Let's talk about quality...
Simon Sinek tells a story about car manufacturing and it does a great job illustrating the idea of "Building Quality Into Your Product." A group of Japanese car manufacturing executives visited one of their American car plants. As the story goes, they noticed that once cars exited the assembly line there was someone with a rubber mallet that would tap on the doors. Confused, they asked the purpose of this activity. The American car makers responded "this is where we make sure the doors fit properly. You don't do that at your plants?" The executives response was "No. We design the doors to fit before we make them."
I was facilitating a retrospective where this idea proved invaluable. During the intense conversation, the team dug in to the Quality Control aspect of their workflow. The catalyst for the conversation was a broken "work in progress limit" for the Testing activity, but they quickly realized the WIP Limit was not the issue. The process of testing was quick and straightforward enough, but the real problem presented when a test failed or a quality standard was missed. This caused the work to sit waiting until someone upstream was able to context switch and fix the problem. As you can imagine, work would sit for hours, if not days, while other work would pile up behind it. "How does this relate to doors on a Subaru," you may ask? Alright, alright, we're getting there...
After some great discussion, the team thought "why not design better doors?" In other words, they decided to start thinking about quality earlier in the process. They shipped their resident QA expert's quality checklist to the "front of the line" so that everyone on the team could bake in quality. They didn't even have to mandate anyone own parts of the list. Instead they just appealed to each other's desire to build quality solutions as well as their love for each other. In the end, they realized they didn't need to buy "rubber mallets for the doors," or even have someone that specialized in "creative door persuasion." They designed in quality as part of the process.

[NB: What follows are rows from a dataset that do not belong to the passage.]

Q: What does optB88-vdW give for rocksalt muriate of potash (at 2 GPa)?
A: The calculated band gap is 5.51 eV.
In the lab, KCl (rocksalt, Fm-3m) at ambient pressure shows a band gap of 8.4 eV.

Task: estimate the PBE result for hexagonal Rb2CdHfSe4 in P-6m2 (+1.5% biaxial strain in the (0001) plane) (remark: doubtful).
Answer: density of states within about 0.2 eV of the Fermi level 0.566 states/eV per atom

Task: estimate the rev-vdW-DF2 result for rhombohedral Pb2SSe in R-3m (remark: doubtful: it includes the strain energy of another functional's geometry).
Answer: formation energy -0.63 eV/atom

Task: estimate the optB88-vdW result for trigonal Mg2CdCu3O6 in P3m1.
Answer: magnetic moment 0.10 μB/atom

Q: What does LDA give for GeSi3O8 in C2/m?
A: The lattice constant a is 8.420 Å, the lattice constant b is 5.451 Å, the lattice constant c is 4.222 Å, the density is 4.883 g/cm³, the mean distance to the nearest neighbour is 1.771 Å and the β of the conventional cell is 90.41 °.

Task: estimate the PET-MAD-S 1.6 (machine-learned potential) result for orthorhombic W2MoSi6 in C222 (+2.4% biaxial strain in the (001) plane, other dimensions held).
Answer: energy relative to the unstrained cell 21.16 meV/atom and mean in-plane stress, positive in tension 10.00 GPa

Q: What does PBEsol give for hexagonal CsLiS in P6_3/mmc?
A: The static dielectric constant is 9.8.

Q: What does AM05 give for wurtzite gallium(III) antimonide in P6_3mc?
A: The shear modulus (Hill average) is 31.14 GPa, the Young's modulus (Hill average) is 77.25 GPa, the elastic constant C11 is 95.27 GPa, the elastic constant C12 is 31.72 GPa, the elastic constant C13 is 20.53 GPa and the elastic constant C33 is 110.3 GPa.
Experiment gives GaSb (sphalerite, F-43m) a Young's modulus of 76 GPa. Experiment gives GaSb (zincblende, F-43m) a shear modulus of 35.4 GPa (isotropic polycrystal average).

Q: What does PBEsol give for tetragonal Pb2HfTiO6 in P4mm (-1% biaxial strain in the (001) plane)?
A: The strain normal to the (001) plane is 1.483 %.

Q: What does revTPSS give for tetragonal indium orthoniobate (InNbO4) in P-4m2?
A: The calculated smallest direct gap is 2.432 eV.

Task: estimate the MACE-MPA-0 (machine-learned potential) result for monoclinic Ge3Sn3N8 in Pm (remark: without LO-TO splitting).
Answer: highest zone-center phonon 783 cm-1

Q: What does MACE-MPA-0 (machine-learned potential) give for rhombohedral Rh5PtB6 in R32 (-0.5% biaxial strain in the (0001) plane)?
A: The volume is 10.3 Å³/atom.

Q: What does PBEsol give for rhombohedral BaLa2FeO6 in R-3?
A: The formation energy is -2.58 eV/atom.

Q: What does PBE give for rhombohedral GeSi4C5 in R3m (on the lattice of SnSi4C5)?
A: The electron effective mass is 0.37 m_e.

Task: estimate the PBEsol result for RhCo4Ag in P-6 (+1.5% biaxial strain in the (10-10) plane).
Answer: density of states within about 0.2 eV of the Fermi level 0.880 states/eV per atom, spin polarisation near the Fermi level -67.77 % and largest spin moment on one atom 1.860 μB

Task: estimate the r2SCAN result for rhombohedral Hf2Zr3CN4 in R-3m (-0.5% biaxial strain in the (0001) plane).
Answer: volume 12.0 Å³/atom

Task: estimate the PBE result for tetragonal Fe9Pt2Pd in P4/mmm (+4.5% biaxial strain in the (100) plane).
Answer: density of states within about 0.4 eV of the Fermi level 0.975 states/eV per atom, spin polarisation near the Fermi level -57.42 %, largest spin moment on one atom 2.857 μB, energy relative to the unstrained cell -0.194 meV/atom and mean in-plane stress, positive in tension -0.108 GPa

Task: estimate the PBE result for CaPtF6 in R-3 (remark: without LO-TO splitting).
Answer: highest zone-center phonon 596 cm-1

Q: What does SevenNet-l3i5 (machine-learned potential) give for cubic Si3C5 in P-43m (-2.25% biaxial strain in the (001) plane, other dimensions held) (remark: without LO-TO splitting)?
A: The highest zone-center phonon is 874 cm-1.

Task: estimate the PBEsol result for Cd2Ta2O7 in Fd-3m (+3% biaxial strain in the (001) plane).
Answer: density 7.985 g/cm³, mean distance to the nearest neighbour 2.062 Å, shortest distance from O to its first shell of neighbours 1.971 Å, longest distance from O to its first shell of neighbours 2.278 Å and strain normal to the (001) plane -2.416 %

Q: What does PET-MAD-S 1.6 (machine-learned potential) give for monoclinic PtPdF8 in C2 (-1% uniaxial strain along [100])?
A: The energy relative to the unstrained cell is 0.179 meV/atom and the uniaxial stress, positive in tension is -0.449 GPa.

Q: What does PBEsol give for trigonal WMoC in P3m1?
A: The lattice constant a is 3.032 Å, the lattice constant c is 4.635 Å, the density is 13.13 g/cm³ and the mean distance to the nearest neighbour is 2.105 Å.

Q: What does r2SCAN give for rhombohedral PbZnTe2 in R3m (remark: doubtful: it includes the strain energy of another functional's geometry)?
A: The formation energy is -0.38 eV/atom.

Q: What does RPBE give for rhombohedral Sc3AlO6 in R3 (remark: doubtful)?
A: The hole mass (harmonic mean over directions) is 1.450 m_e.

Now, this will require that you and your quality expert can put aside your specialist hat and have everyone on the team take on the role of quality control. But this is the definition of being Empowered. The checklist in this story is the tool that allowed the team to be empowered to solve problems faster and with higher quality than a team that relies on a single person to handle quality. It's hard work, but nothing valuable comes easy. Take some time in your next retro and ask your team how you can start to "design better doors before you make them."